EXERCISE INSTRUCTIONS - Using the album review of "Long Gone Before Daylight" below, explain in one to three sentences why the writer promises that the bonus track "If There Is A Chance" will cheer the reader up.

There’s some salvation on “Lead Me Into The Night”, a gentle torch song about finding escape from the pains of love in the arms of another (a more mature take on the sentiments of “A Good Horse”). Interestingly, the bridge of this song (“Oh you, you, you, it’s gotta be you”) is incorporated into “And Then You Kissed Me II” on “Super Extra Gravity”.

“Live and Learn” sounds uncannily like a Sheryl Crow song (for me, that’s a good thing, her eponymous second album will be one that I will write when this series resumes next June) and it basically plays out the message of its title. The last two songs “Feathers and Down” and “03.45: No Sleep” round things off on a gentler sleepier note. “Feathers and Down” is about wishing you could help a friend who is hurting (arguably a change in viewpoint to the rest of the album), it has a really nice arrangement that seems lighter and more lively than most of the rest of the album. Again though it’s about solace in sex, but it doesn’t play its hand until the last line “come baby, let’s drown / in feathers and down”.

I’m waking with the roaches
The world has surrendered
I’m dating ancient ghosts
(The ones I made friends with)
The comfort of fireflies
Long gone before daylight

The final song “03.45: No Sleep” plays out simply and sparsely with its graceful lyrics about being up at night and not wanting the rest of the world to wake up and find you. As a dyed in the wool insomniac, I’ve felt this sensation many times.

So, there you have it “Long Gone Before Daylight”: it’s not quite the total bummer that I’ve made it out to be. If you’re still smarting from a horrible incident in your love life, it might provide a bittersweet salve (though I’d try something much happier if you’re having a really tough time of it). My version has two bonus tracks, the second “If There Is A Chance” is a lot happier and sweeter than what comes before so that will cheer you up I promise.


This is the last understated classic for quite a while. I’ll resume again with number 26 in June next year.

DATA EXTRACTS -
Crystal record: InAl3As3Sb (Ima2)

InAl3As3Sb was derived from GaAl3As3Sb (R3m; itself made from AlAs by substitution) by rearranging the As and Sb atoms into a pattern of space group Ima2, then replacing Ga by In.

Method
VASP relaxed the cell in PBEsol, with PBE PAW potentials (Al, As, In_d, Sb), a 520 eV cutoff, Gaussian smearing of 0.02 eV. That geometry also served for the hybrid HSE06+D3(BJ) (VASP). A copy was also relaxed with the machine-learned potential SevenNet-0.

Computing times, on virtual CPUs of a shared server
Method | k-points | One run
PBEsol (VASP) | 4×4×4 | 2.1 min on 4 CPUs
LAK (VASP) | 4×4×4 | 3.6 min on 8 CPUs
HSE06+D3(BJ) (VASP) | 2×2×2 | 4.2 min on 8 CPUs
SevenNet-0 | n/a | under 1 s on 1 CPU
One run is the wall time to compute the 16-atom cell from scratch, at fixed geometry with those k-points, plus any analysis of its bands, orbitals and charges, which differs between methods.

Structure
The crystal is orthorhombic (Ima2). Its primitive cell in POSCAR format:
InAl3As3Sb
1.0
4.1719 -2.4084 6.8117
-4.171 -2.4052 6.803
-0.0002 -4.8201 -6.8097
Al In As Sb
6 2 6 2
Direct
0.4889 0.0099 0.5111
0.9889 0.5307 0.0111
0.4931 0.5161 0.0069
0.0053 0.004 0.4947
0.9931 0.5161 0.5069
0.5053 0.004 0.9947
0.4907 0.5272 0.5093
0.9907 0.0099 0.0093
0.1242 0.1461 0.3948
0.6242 0.643 0.8948
0.6052 0.1461 0.8758
0.1052 0.643 0.3758
0.1243 0.6248 0.8757
0.6243 0.645 0.3757
0.6237 0.1254 0.3763
0.1237 0.1457 0.8763

Properties
Property | PBEsol | HSE06+D3(BJ) | SevenNet-0
Band gap (eV) | 0.57 | 1.38 | n/a
Formation energy (eV/atom) | −0.271 | n/a | −0.347
Volume per atom (Å³) | 25.66 | n/a | 26.49
Bulk modulus (GPa) | n/a | n/a | 55

In PBEsol the gap is direct; the valence edge is mainly Sb p and As p; the conduction edge is mainly As s and Al s. The tight-binding model GFN1-xTB has no result, as it failed a test of convergence.

Stability
At 0 K, local-orbital PBE+D3(BJ) in the program CP2K finds no imaginary vibration at the zone centre.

THE COMPLETED TASK - "If There Is A Chance" is a lot happier and sweeter than what comes before it, so the writer promises that it will cheer the reader up.